■ **Aim of the task**
According to the brew day post about the Peat Smoked Porter, how much priming sugar was added?

■ **Document section**
------------

Monday, February 3, 2014

Brew Day - February 2, 2014


Slightly Confused Brewing Company

Peat Smoked Porter (NB recipe)

Ingredients:
British Golden Promise
German Munich Malt
English Black Malt
Briess Caramel 80
British Peated Malt
Added: 15 oz of priming sugar

Cluster
Willamette

Wyeast 1056 American Ale via 1.5 L starter

Stats:
OG: 1.062 (estimated from recipe; calculated to be 1.069 after dextrose addition); 1.068 (measured)
FG: 1.008-1.013 (estimated);
ABV: ~6.7% (estimated);


Brewing Steps:
  • Heated 4.1 gallons of water to a strike temperature of approximately 165 degrees
    • 1.25 quarts/pound 
    • Used Sparge Pal app for volume calculations
  • Added water to mash tun first (about 2-3 gallons), then added grains and rest of sparge water
  • After all water added mash temperature approximately 153 degrees 
    • Final mash temperature 152 degrees
  • After 60 minutes lautered into bucket (to measure volume)

------------

■ **Input data**
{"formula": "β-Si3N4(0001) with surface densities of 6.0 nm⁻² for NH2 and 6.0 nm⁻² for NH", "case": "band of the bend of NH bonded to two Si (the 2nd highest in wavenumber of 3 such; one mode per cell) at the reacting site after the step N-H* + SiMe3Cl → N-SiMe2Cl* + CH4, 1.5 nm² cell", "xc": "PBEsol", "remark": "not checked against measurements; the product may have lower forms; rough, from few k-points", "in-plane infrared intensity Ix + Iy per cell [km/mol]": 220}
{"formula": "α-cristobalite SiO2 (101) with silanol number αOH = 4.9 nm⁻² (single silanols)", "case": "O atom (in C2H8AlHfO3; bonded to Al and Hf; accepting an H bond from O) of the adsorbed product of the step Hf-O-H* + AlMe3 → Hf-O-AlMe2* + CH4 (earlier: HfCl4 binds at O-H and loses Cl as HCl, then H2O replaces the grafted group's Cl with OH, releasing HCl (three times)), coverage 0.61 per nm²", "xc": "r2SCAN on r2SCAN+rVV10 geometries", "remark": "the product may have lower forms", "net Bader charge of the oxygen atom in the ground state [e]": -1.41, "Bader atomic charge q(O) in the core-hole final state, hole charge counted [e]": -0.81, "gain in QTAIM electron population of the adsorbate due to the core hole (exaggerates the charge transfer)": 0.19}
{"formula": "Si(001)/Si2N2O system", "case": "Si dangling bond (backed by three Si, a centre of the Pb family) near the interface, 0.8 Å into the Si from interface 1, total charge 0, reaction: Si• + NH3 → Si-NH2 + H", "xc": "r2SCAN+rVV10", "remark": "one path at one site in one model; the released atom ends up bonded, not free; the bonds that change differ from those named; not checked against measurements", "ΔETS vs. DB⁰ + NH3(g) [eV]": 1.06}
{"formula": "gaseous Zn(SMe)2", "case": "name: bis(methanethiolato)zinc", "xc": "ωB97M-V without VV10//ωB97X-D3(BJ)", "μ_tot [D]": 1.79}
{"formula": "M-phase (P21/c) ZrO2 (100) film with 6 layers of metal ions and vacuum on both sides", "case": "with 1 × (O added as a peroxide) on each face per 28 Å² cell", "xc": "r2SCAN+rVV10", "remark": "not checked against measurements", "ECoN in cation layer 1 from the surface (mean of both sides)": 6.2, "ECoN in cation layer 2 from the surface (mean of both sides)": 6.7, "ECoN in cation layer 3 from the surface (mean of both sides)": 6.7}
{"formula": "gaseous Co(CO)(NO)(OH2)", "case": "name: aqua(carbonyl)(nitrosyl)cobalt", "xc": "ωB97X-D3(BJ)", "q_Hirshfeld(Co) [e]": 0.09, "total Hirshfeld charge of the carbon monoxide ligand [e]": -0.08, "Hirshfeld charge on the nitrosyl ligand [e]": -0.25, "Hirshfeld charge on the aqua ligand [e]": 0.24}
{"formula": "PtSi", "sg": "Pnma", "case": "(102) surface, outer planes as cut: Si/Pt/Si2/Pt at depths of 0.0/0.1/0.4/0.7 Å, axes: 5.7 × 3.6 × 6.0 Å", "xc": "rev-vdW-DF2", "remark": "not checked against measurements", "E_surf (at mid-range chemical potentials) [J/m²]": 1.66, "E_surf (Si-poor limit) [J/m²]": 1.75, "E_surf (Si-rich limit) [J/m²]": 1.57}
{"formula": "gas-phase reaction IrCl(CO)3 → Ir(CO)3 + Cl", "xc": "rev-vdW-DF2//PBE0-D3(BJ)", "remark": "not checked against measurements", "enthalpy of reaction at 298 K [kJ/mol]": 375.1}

------------

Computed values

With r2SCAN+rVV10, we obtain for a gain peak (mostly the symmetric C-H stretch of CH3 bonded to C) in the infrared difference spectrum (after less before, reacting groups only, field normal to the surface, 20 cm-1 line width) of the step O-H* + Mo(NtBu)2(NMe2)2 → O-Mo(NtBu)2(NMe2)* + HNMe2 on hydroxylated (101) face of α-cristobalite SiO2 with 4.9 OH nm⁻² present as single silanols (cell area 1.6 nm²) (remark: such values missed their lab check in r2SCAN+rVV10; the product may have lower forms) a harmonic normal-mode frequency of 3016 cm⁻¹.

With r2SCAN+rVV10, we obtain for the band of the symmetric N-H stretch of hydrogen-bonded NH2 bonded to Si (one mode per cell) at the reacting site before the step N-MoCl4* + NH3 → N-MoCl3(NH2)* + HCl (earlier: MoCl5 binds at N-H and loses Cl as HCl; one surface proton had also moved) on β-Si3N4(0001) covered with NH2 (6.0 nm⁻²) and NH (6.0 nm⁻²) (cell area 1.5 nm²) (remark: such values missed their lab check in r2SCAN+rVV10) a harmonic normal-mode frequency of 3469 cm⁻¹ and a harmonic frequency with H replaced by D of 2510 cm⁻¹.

------------

■ **Expected output**
15 oz